[antlr-interest] help requested for selective whitespace

Fri Feb 3 13:33:07 PST 2006

Martin Probst wrote:
> Hi,
>
> maybe I should write a bit more about my other email. As far as I
> understand it, your problem is that you want single identifiers like "a"
> or "b", always length == 1, to be separated by whitespace. This doesn't
> work if you have a rule that consumes exactly one character, as you
> cannot be sure if whitespace we're between the identifiers.

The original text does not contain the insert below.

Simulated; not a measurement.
{"series": "The Σ7 (21-30)[0001] symmetric tilt boundary in hcp crystals", "what_changes": "the crystal", "about": "These values are gathered from the members' own records, and the series may have further members that aren't given here. A pair of members is compared in the methods that have both. The methods disagree on it if two put it in opposite orders, each by more than any stated margin, and it's otherwise too close to tell if one is within that margin. Signs are counted likewise. A percentage is null where the mean size is within the margin. Agreement between methods doesn't show that they're right.", "quantities": [{"quantity": "the boundary's energy, in J/m²", "methods_and_checks": [{"for": ["Co"], "about": "DFT at 0 K in the DFT code, on the lowest form that a search with potentials found, but for any that was set aside. The parted faces keep the boundary's repeat, with no larger reconstruction, and may keep part of the boundary. This sort missed its lab check, of clean boundaries in metals. The median of three of our higher-energy boundaries stood for a polycrystal. The energies were measured hot, and ours are at 0 K. Works of separation are unchecked."}, {"for": ["Hf", "Os", "Re", "Ru", "Ti", "Zr"], "about": "DFT at 0 K in the DFT code, on the lowest form that a search with potentials found, but for any that was set aside. r²SCAN relaxed it, and PBEsol and RPBE are single points, scaled to their own bulk volumes. The parted faces keep the boundary's repeat, with no larger reconstruction, and may keep part of the boundary. This sort missed its lab check, of clean boundaries in metals. The median of three of our higher-energy boundaries stood for a polycrystal. The energies were measured hot, and ours are at 0 K. Works of separation are unchecked."}], "members": [{"member": "Co"}, {"member": "Hf", "note": "With all its atoms free, the cleaved cell's thin grains or its second boundary changed, and r²SCAN's work of separation was 3.29 J/m². So the half of it around that boundary was held, which can leave the work a few per cent high. The grains are distorted even in their middles (an atom's neighbours lie up to 0.14 Å from their places), so the two boundaries interact. In our tests that often left such an energy a few per cent too low, and at most 15%.", "r²SCAN": 0.731, "PBEsol": 0.694, "RPBE": 0.687}, {"member": "Os", "r²SCAN": 2.336, "PBEsol": 2.471, "RPBE": 2.166}, {"member": "Re", "note": "With all its atoms free, the cleaved cell's thin grains or its second boundary changed, and r²SCAN's work of separation was 3.51 J/m². So the half of it around that boundary was held, which can leave the work a few per cent high. In r²SCAN, parting it into the crystal's plain relaxed faces would take 5.10 J/m², which is 6% less, but its cut left other faces.", "r²SCAN": 1.596, "PBEsol": 1.695, "RPBE": 1.52}, {"member": "Ru", "r²SCAN": 1.841, "PBEsol": 1.959, "RPBE": 1.676}, {"member": "Ti", "note": "In our r²SCAN single points the ω phase lies about 15 meV an atom below hcp, so an ω-like core would be favoured. Few or none of the search's random starts led straight to this form, so a lower one may well exist. With all its atoms free, the cleaved cell's thin grains or its second boundary changed, and r²SCAN's work of separation was 3.14 J/m². So the half of it around that boundary was held, which can leave the work a few per cent high. The grains are distorted even in their middles (an atom's neighbours lie up to 0.18 Å from their places), so the two boundaries interact. In our tests that often left such an energy a few per cent too low, and at most 15%. 59% of the cell's atoms fit neither grain, so this is a wide layer, perhaps of another phase, whose energy needn't be a sharp boundary's and may depend on the cell.", "r²SCAN": 0.486, "PBEsol": 0.517, "RPBE": 0.553}, {"member": "Zr", "note": "In our r²SCAN single points the ω phase lies about 15 meV an atom below hcp, so an ω-like core would be favoured. Few or none of the search's random starts led straight to this form, so a lower one may well exist. With all its atoms free, the cleaved cell's thin grains or its second boundary changed, and r²SCAN's work of separation was 2.61 J/m². So the half of it around that boundary was held, which can leave the work a few per cent high. The grains are distorted even in their middles (an atom's neighbours lie up to 0.22 Å from their places), so the two boundaries interact. In our tests that often left such an energy a few per cent too low, and at most 15%.", "r²SCAN": 0.507, "PBEsol": 0.462, "RPBE": 0.485}]}, {"quantity": "the work of separation, in J/m²", "methods_and_checks": [{"for": ["Co"], "about": "DFT at 0 K in the DFT code, on the lowest form that a search with potentials found, but for any that was set aside. The parted faces keep the boundary's repeat, with no larger reconstruction, and may keep part of the boundary. This sort missed its lab check, of clean boundaries in metals. The median of three of our higher-energy boundaries stood for a polycrystal. The energies were measured hot, and ours are at 0 K. Works of separation are unchecked."}, {"for": ["Hf", "Os", "Re", "Ru", "Ti", "Zr"], "about": "DFT at 0 K in the DFT code, on the lowest form that a search with potentials found, but for any that was set aside. r²SCAN relaxed it, and PBEsol and RPBE are single points, scaled to their own bulk volumes. The parted faces keep the boundary's repeat, with no larger reconstruction, and may keep part of the boundary. This sort missed its lab check, of clean boundaries in metals. The median of three of our higher-energy boundaries stood for a polycrystal. The energies were measured hot, and ours are at 0 K. Works of separation are unchecked."}], "members": [{"member": "Co"}, {"member": "Hf", "note": "With all its atoms free, the cleaved cell's thin grains or its second boundary changed, and r²SCAN's work of separation was 3.29 J/m². So the half of it around that boundary was held, which can leave the work a few per cent high. The grains are distorted even in their middles (an atom's neighbours lie up to 0.14 Å from their places), so the two boundaries interact. In our tests that often left such an energy a few per cent too low, and at most 15%.", "r²SCAN": 3.47, "PBEsol": 3.57, "RPBE": 2.94}, {"member": "Os", "r²SCAN": 6.14, "PBEsol": 6.48, "RPBE": 5.31}, {"member": "Re", "note": "With all its atoms free, the cleaved cell's thin grains or its second boundary changed, and r²SCAN's work of separation was 3.51 J/m². So the half of it around that boundary was held, which can leave the work a few per cent high. In r²SCAN, parting it into the crystal's plain relaxed faces would take 5.10 J/m², which is 6% less, but its cut left other faces.", "r²SCAN": 5.44, "PBEsol": 5.84, "RPBE": 4.75}, {"member": "Ru", "r²SCAN": 5.22, "PBEsol": 5.75, "RPBE": 4.49}, {"member": "Ti", "note": "In our r²SCAN single points the ω phase lies about 15 meV an atom below hcp, so an ω-like core would be favoured. Few or none of the search's random starts led straight to this form, so a lower one may well exist. With all its atoms free, the cleaved cell's thin grains or its second boundary changed, and r²SCAN's work of separation was 3.14 J/m². So the half of it around that boundary was held, which can leave the work a few per cent high. The grains are distorted even in their middles (an atom's neighbours lie up to 0.18 Å from their places), so the two boundaries interact. In our tests that often left such an energy a few per cent too low, and at most 15%. 59% of the cell's atoms fit neither grain, so this is a wide layer, perhaps of another phase, whose energy needn't be a sharp boundary's and may depend on the cell.", "r²SCAN": 3.62, "PBEsol": 3.96, "RPBE": 3.18}, {"member": "Zr", "note": "In our r²SCAN single points the ω phase lies about 15 meV an atom below hcp, so an ω-like core would be favoured. Few or none of the search's random starts led straight to this form, so a lower one may well exist. With all its atoms free, the cleaved cell's thin grains or its second boundary changed, and r²SCAN's work of separation was 2.61 J/m². So the half of it around that boundary was held, which can leave the work a few per cent high. The grains are distorted even in their middles (an atom's neighbours lie up to 0.22 Å from their places), so the two boundaries interact. In our tests that often left such an energy a few per cent too low, and at most 15%.", "r²SCAN": 3.18, "PBEsol": 3.4, "RPBE": 2.76}]}, {"quantity": "the excess volume, in Å³/Å²", "methods_and_checks": [{"for": ["Co"], "about": "DFT at 0 K in the DFT code, on the lowest form that a search with potentials found, but for any that was set aside. The parted faces keep the boundary's repeat, with no larger reconstruction, and may keep part of the boundary. This sort missed its lab check, of clean boundaries in metals. The median of three of our higher-energy boundaries stood for a polycrystal. The energies were measured hot, and ours are at 0 K. Works of separation are unchecked."}, {"for": ["Hf", "Os", "Re", "Ru", "Ti", "Zr"], "about": "DFT at 0 K in the DFT code, on the lowest form that a search with potentials found, but for any that was set aside. r²SCAN relaxed it, and PBEsol and RPBE are single points, scaled to their own bulk volumes. The parted faces keep the boundary's repeat, with no larger reconstruction, and may keep part of the boundary. This sort missed its lab check, of clean boundaries in metals. The median of three of our higher-energy boundaries stood for a polycrystal. The energies were measured hot, and ours are at 0 K. Works of separation are unchecked."}], "members": [{"member": "Co"}, {"member": "Hf", "note": "With all its atoms free, the cleaved cell's thin grains or its second boundary changed, and r²SCAN's work of separation was 3.29 J/m². So the half of it around that boundary was held, which can leave the work a few per cent high. The grains are distorted even in their middles (an atom's neighbours lie up to 0.14 Å from their places), so the two boundaries interact. In our tests that often left such an energy a few per cent too low, and at most 15%.", "r²SCAN": 0.06}, {"member": "Os", "r²SCAN": 0.27}, {"member": "Re", "note": "With all its atoms free, the cleaved cell's thin grains or its second boundary changed, and r²SCAN's work of separation was 3.51 J/m². So the half of it around that boundary was held, which can leave the work a few per cent high. In r²SCAN, parting it into the crystal's plain relaxed faces would take 5.10 J/m², which is 6% less, but its cut left other faces.", "r²SCAN": 0.17}, {"member": "Ru", "r²SCAN": 0.29}, {"member": "Ti", "note": "In our r²SCAN single points the ω phase lies about 15 meV an atom below hcp, so an ω-like core would be favoured. Few or none of the search's random starts led straight to this form, so a lower one may well exist. With all its atoms free, the cleaved cell's thin grains or its second boundary changed, and r²SCAN's work of separation was 3.14 J/m². So the half of it around that boundary was held, which can leave the work a few per cent high. The grains are distorted even in their middles (an atom's neighbours lie up to 0.18 Å from their places), so the two boundaries interact. In our tests that often left such an energy a few per cent too low, and at most 15%. 59% of the cell's atoms fit neither grain, so this is a wide layer, perhaps of another phase, whose energy needn't be a sharp boundary's and may depend on the cell.", "r²SCAN": -0.04}, {"member": "Zr", "note": "In our r²SCAN single points the ω phase lies about 15 meV an atom below hcp, so an ω-like core would be favoured. Few or none of the search's random starts led straight to this form, so a lower one may well exist. With all its atoms free, the cleaved cell's thin grains or its second boundary changed, and r²SCAN's work of separation was 2.61 J/m². So the half of it around that boundary was held, which can leave the work a few per cent high. The grains are distorted even in their middles (an atom's neighbours lie up to 0.22 Å from their places), so the two boundaries interact. In our tests that often left such an energy a few per cent too low, and at most 15%.", "r²SCAN": 0.02}]}]}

So my idea
> is to just parse longer identifiers like this:
> IDENT: ('a' .. 'b')+;
> and then check in that Lexer rules if the token was actually longer than
> one character, in which case you throw an exception with the error
> message:
> IDENT: ('a' .. 'b')+ { if ($getText().length() > 1) throw ... };
> Does that work for you?
>
> Martin
>
>   
Hi Martin,

Thanks very much for the response.  I have modified the grammar a fair 
bit since that first message, and I was trying to use some simple 
examples to explain my point.  Here is the more complete and detailed 
version:

The lexer needs to recognize musical note names, upper or lower case a 
through h, as well as an alternative method of identifying the musical 
note through solfege (i.e. do, re, mi, etc.).  Then, there is a variety 
of optional data that may be appended to that note name to make up the 
full note description.  For simplicity's sake, I'll leave out the 
solfege options.  So, roughly, I have in the lexer:

NOTENAME
  : 'a'..'h' | 'A'..'H'
  ;

OCTAVE
  : ('0'..'9')+
  ;

DURATION
  : '*' ('0'..'9')+ ( '/' ('0'..'9')+ )?
  ;

DOT
  : '.'
  ;

And then in the parser:

note_desc
  : NOTENAME (OCTAVE)? (DURATION)? (DOT)?
  ;

The lexer ignores whitespace.  Now, the problem is, I require that there 
be no whitespace between any of the tokens making up note_desc, but 
currently there is no distinction made between the correct input:

a8*1/4

and the incorrect input:

a 8 *1/4

Now, I realise that I could bring the note_desc portion of the parser 
into the lexer, but then I lose the ability to easily form an AST with a 
NOTENAME node and the subsequent data as child nodes, which is very 
helpful for later transformations.  The other option is to allow the 
lexer to send WS tokens to the parser, but in all other instances it is 
safe to ignore whitespace, and I really don't want (WS)? tokens 
cluttering things up in the parser.

Looking at your suggestion, Martin, I see that it would work fine if I 
had a fixed length note_desc, but it can be of variable length depending 
on the appearance of some of the optional data.

So, you can see my dilemma!  What is the best way to approach this 
problem?  Thanks very much for you assistance!

Best,
Scott